Monday, November 17, 2014

Art History Survey, A New Slant, No. 2: NOT “The Dark Ages

The first migration of Asiatic peoples across the land bridge to the Americas began as early, and possibly earlier than 25,000–9000 BCE. By 10,000 BCE, they had migrated as far south as Tierra del Fuego (now Argentina), the southern tip of South America. They formed small fishing and hunting bands, becoming part of the first group of indigenous “Americans.” As early as 2500 BCE, the Maya were already established in village areas and involved in trade with other cultures. They had also established complex religious and civil ceremonies. Between 1000 and 900 BCE the Maya established larger, more complex and ornate buildings and cities. The Maya were influenced by the Olmec and Izapa cultures between 800 and 200 BCE, Teotihuacán and El Tajín between 200 BCE and 900 CE, and the Toltec and Aztec between 1000 and 1519 CE. The Maya in turn influenced other Classic period (ca. 200–900 CE) cultures with their complex ceremonies, elaborate court etiquette and social hierarchy, cosmology, calendrics, and mathematics.

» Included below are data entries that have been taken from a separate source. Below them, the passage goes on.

Magnetic moments of YNi3Sn2 (P-62m)

The starting structure is Materials Project mp-1216216.

Method
VASP relaxed the atoms and the lattice in PBE, with PBE PAW potentials (Ni_pv, Y_sv, Sn_d), a 520 eV cutoff, Gaussian smearing of 0.1 eV and 3×3×6 k-points along the computed cell's own vectors. The spins are collinear and spin–orbit coupling is left out, so no moment has an orbital part. An atom's moment is the part within a sphere round it, so the atoms' moments needn't add up to the cell's.

Computing times, on virtual CPUs of a shared Intel Xeon server
Method | k-points | Work | Runs | Total CPU time
PBE (VASP) | 3×3×6 | 1 cell of 18 atoms, relaxed | 5 | 3.4 h
A total includes any relaxation, mostly from another method's geometry, and further runs for band edges, spin states, other properties or references, whose cells and meshes can differ.

The PBE formation energy is against the pure elements, each relaxed by the same method, and has no fitted corrections. In a test on known compounds, such values lay typically 0.05 eV per atom from measured enthalpies, and over 0.18 in one case of ten. It doesn't show whether the crystal is stable against other compounds.

Structure
The crystal is hexagonal (P-62m). Its 18-atom cell in fractional coordinates:
a, b, c = 9.274, 9.274, 4.248 Å; α, β, γ = 90°, 90°, 120°
Ni 0.1678 0.3746 0
Ni 0.6254 0.7932 0
Ni 0.2068 0.8322 0
Ni 0.7932 0.6254 0
Ni 0.8322 0.2068 0
Ni 0.3746 0.1678 0
Ni 0.7051 0 0.5
Ni 0 0.7051 0.5
Ni 0.2949 0.2949 0.5
Y 0.3333 0.6667 0.5
Y 0.6667 0.3333 0.5
Y 0 0 0
Sn 0.2559 0 0.5
Sn 0 0.2559 0.5
Sn 0.7441 0.7441 0.5
Sn 0.5291 0 0
Sn 0 0.5291 0
Sn 0.4709 0.4709 0

Spin moments in μB, in the same order of atoms:
PBE: 0.00 0.00 0.00 0.00 0.00 0.00 0.00 0.00 0.00 0.00 0.00 0.00 0.00 0.00 0.00 0.00 0.00 0.00

Results
Property | Method and value
Net spin moment of the 18-atom cell | PBE gives 0.00 μB
Formation energy | PBE gives −0.451 eV/atom
Volume | PBE gives 17.58 Å³ per atom

In PBE the state given has no atom with a moment of 0.1 μB or more, and no gap or one of under 0.1 eV. Its spins started with sizes of 1.5 μB on Ni. The crystal was first relaxed from a start with parallel spins, and two other patterns of signs were then tried at that geometry. Both ended with much the same moments as the first. An order that wasn't tried may lie lower. The relaxation kept the symmetry of the atoms and their starting spins. Any distortions of under 0.02 Å were then averaged out.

Cd2CoHgTe4 (Pmm2)

This crystal was modelled from Cd2MnHgTe4 (Pmm2; itself a constructed crystal) by replacing Mn by Fe, then replacing Fe by Co.

We optimised the atoms and lattice with plane-wave r2SCAN in our DFT code, keeping the symmetry. We then ran the hybrid HSE06 (VASP) on the result. For comparison we relaxed it with PBEsol (our DFT code).

Computing times, on virtual CPUs of a shared AMD EPYC server
Method | k-points | One run
r2SCAN (our DFT code) | 5×5×4 | 2.5 min on 8 CPUs
r2SCAN (VASP) | 5×5×4 | not given
PBEsol (our DFT code) | 5×5×4 | 2.7 min on 4 CPUs
r2SCAN (our DFT code, second run) | 5×5×4 | 3.3 min on 4 CPUs
HSE06 (VASP) | 3×3×2 | not given
PBEsol+DMFT (w2dynamics) | 8×6×4 | not given
One run is the wall time to compute the 16-atom cell from scratch, at fixed geometry with those k-points, plus any analysis of its bands, orbitals and charges, which differs between methods. DMFT's k-points and times are for primitive cells, which can have fewer atoms, and one run covers its bands and all the iterations of its loop.

Spin-orbit coupling is left out of the properties listed below, though the crystal holds Hg and Te. Bulk Cd2CoHgTe4 was computed with one antiparallel order, which can lower its symmetry. At its relaxed geometry under PBEsol, the parallel order ends about 65 meV per magnetic atom higher, and no other order was tried. That test may not hold for r2SCAN, which finds much larger moments.

Property | Method and value
Band gap (eV) | r2SCAN gives 0.77, HSE06 gives 1.43, PBEsol gives 0.00
Formation energy (eV/atom) | r2SCAN gives −0.319, PBEsol gives −0.117
Volume per atom (Å³) | r2SCAN gives 32.89, PBEsol gives 31.22
Harmonic-mean electron mass (m_e) | r2SCAN gives 0.829

In r2SCAN the gap is direct; the valence edge is mainly Te p; the conduction edge is mainly Co d. Dynamical mean-field theory (PBEsol+DMFT in w2dynamics; U = 7.3 eV and J = 0.88 eV on Co d; a static U of 2 eV on Te p) describes the paramagnet at 600 K. Such results depend on U and J, and a gap is typically 0.6 eV off. The paramagnet is an insulator, whose gap is set by a wide band with few states. It has a gap of about 0.7 eV and unscreened d moments of up to 2.9 μB.

At 0 K, the machine-learned potential MACE-MPA-0 finds no imaginary vibration in a supercell of 64 atoms.

The crystal is orthorhombic (Pmm2). Its 16-atom cell in extended XYZ format, in Å:
16
Lattice="0 4.5232 -6.4093 0 4.5232 6.4093 9.0766 0 0" pbc="T T T"
Co 4.538 4.523 0.025
Co 4.538 4.523 -6.385
Cd 2.38 2.262 -3.193
Cd 6.696 2.262 -3.193
Cd 2.38 6.785 -3.193
Cd 6.696 6.785 -3.193
Te 0 6.785 1.705
Te 4.538 6.785 1.379
Te 2.428 4.523 4.915
Te 6.649 4.523 4.915
Te 0 2.262 1.705
Te 4.538 2.262 1.379
Te 2.428 4.523 -1.495
Te 6.649 4.523 -1.495
Hg 0 4.523 6.406
Hg 0 4.523 -0.003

Computed properties of LaPtAs (P-6m2)

The starting structure is a guess, made by putting other elements into a known structure and scaling its cell.

We optimised the atoms and lattice with plane-wave r2SCAN in our DFT code, keeping the symmetry. For comparison we relaxed it with PBEsol (our DFT code).

Computing times, on virtual CPUs of a shared AMD EPYC server
Method | k-points | One run
r2SCAN (our DFT code) | 10×10×10 | 29 s on 1 CPU
PBEsol (our DFT code) | 10×10×10 | 21 s on 1 CPU
rSCAN (GPAW) | 10×10×10 | not given
HSE06 (our DFT code) | 8×8×8 | 56 s on 2 CPUs
HSEsol (our DFT code) | 8×8×8 | 56 s on 2 CPUs
RPA@r2SCAN (VASP) | n/a | not given
One run is the wall time to compute the 3-atom cell from scratch, at fixed geometry with those k-points, plus any analysis of its bands, orbitals and charges, which differs between methods. The RPA's time for a cell covers about twenty starts of its program, on the primitive cell and several k-meshes, which count as one run.

The plasma energy is the unscreened one, from the bands' slopes on the Fermi surface, which was sampled on a fine grid of its own, and not on the k-mesh. It is not the plasmon's energy, which is shifted by transitions between bands. Among metals that have been measured, Drude fits to optical data mostly come within 10% of such values for simple and noble metals. They are up to about 40% lower for transition metals and their compounds, and lower still for strongly correlated ones. The mean over directions is a root mean square. Spin-orbit coupling can matter with Pt: in tests on metals with 5d elements, it lowered the plasma energy by 5% typically and 17% at most. The product ρλ of resistivity and mean free path follows from the Fermi surface alone, which was sampled on a fine grid of its own, and not on the k-mesh. It assumes one mean free path λ for all electrons, and gives neither ρ nor λ by itself. The smaller it is, the less resistivity a thin film's or wire's surfaces add. As a guide to real films it is rough: among metals that have been measured, fits to resistivity against thickness match it for some, and are larger for most, at times tenfold. The mean over directions is a harmonic one. Spin-orbit coupling can matter with Pt: in tests on W and Pt, it raised ρλ by 10 to 25%.

The crystal is hexagonal (P-6m2). Its primitive cell in JSON:
{"lattice_angstrom": [[4.3651, 0.0, 0.0], [-2.1826, 3.7803, 0.0], [0.0, 0.0, 4.105]], "species": ["As", "La", "Pt"], "fractional": [[0.6667, 0.3333, 0.5], [0.0, 0.0, 0.0], [0.3333, 0.6667, 0.5]]}

Formation energy (eV/atom): r2SCAN gives −1.473, PBEsol gives −1.300
Volume per atom (Å³): r2SCAN gives 22.58, PBEsol gives 21.86
Drude plasma energy (mean over directions), in eV: r2SCAN gives 2.38, PBEsol gives 2.72
Resistivity times mean free path, ρλ (mean over directions), in 10⁻¹⁶ Ω m²: r2SCAN gives 37.5, PBEsol gives 29.2

It has no band gap in r2SCAN. It has none in HSE06 or HSEsol either. VdW-DF2 in the program VASP disagrees on the volume per atom, giving 25.01 Å³.

At 0 K, PBEsol finds it unstable, with imaginary vibration at the zone centre (down to 31i cm⁻¹). The RPA's numerical error is about 5 meV per atom in a crystal with a clear gap and 15 in one without, or at times three times that, so it doesn't resolve smaller differences. In RPA@r2SCAN (VASP), at the r2SCAN geometry, this crystal's formation energy from the elements is −1.355 eV/atom.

Palenque is one of the most beautifully laid out of Mayan cities. The architecture is inventive, elaborately decorated with relief sculpture, and well adapted to the humid climate. The elevated site commands a view of the plains stretching to the distant horizon, alerting the rulers of Palenque to approaching threats or important visitors. Because the Mayans had no draft animals or wheels, they used the many rivers as their main transportation arteries from city to city. Not far from Palenque is the Umusacinto River, which was the city’s main trade route. This was an important artery because it allowed communication between cities along the Bay of Campeche, then inland to the Petén. Maya rulers could participate in neighboring ceremonies and festivals, and architects could exchange views on techniques and current styles in each the various city centers.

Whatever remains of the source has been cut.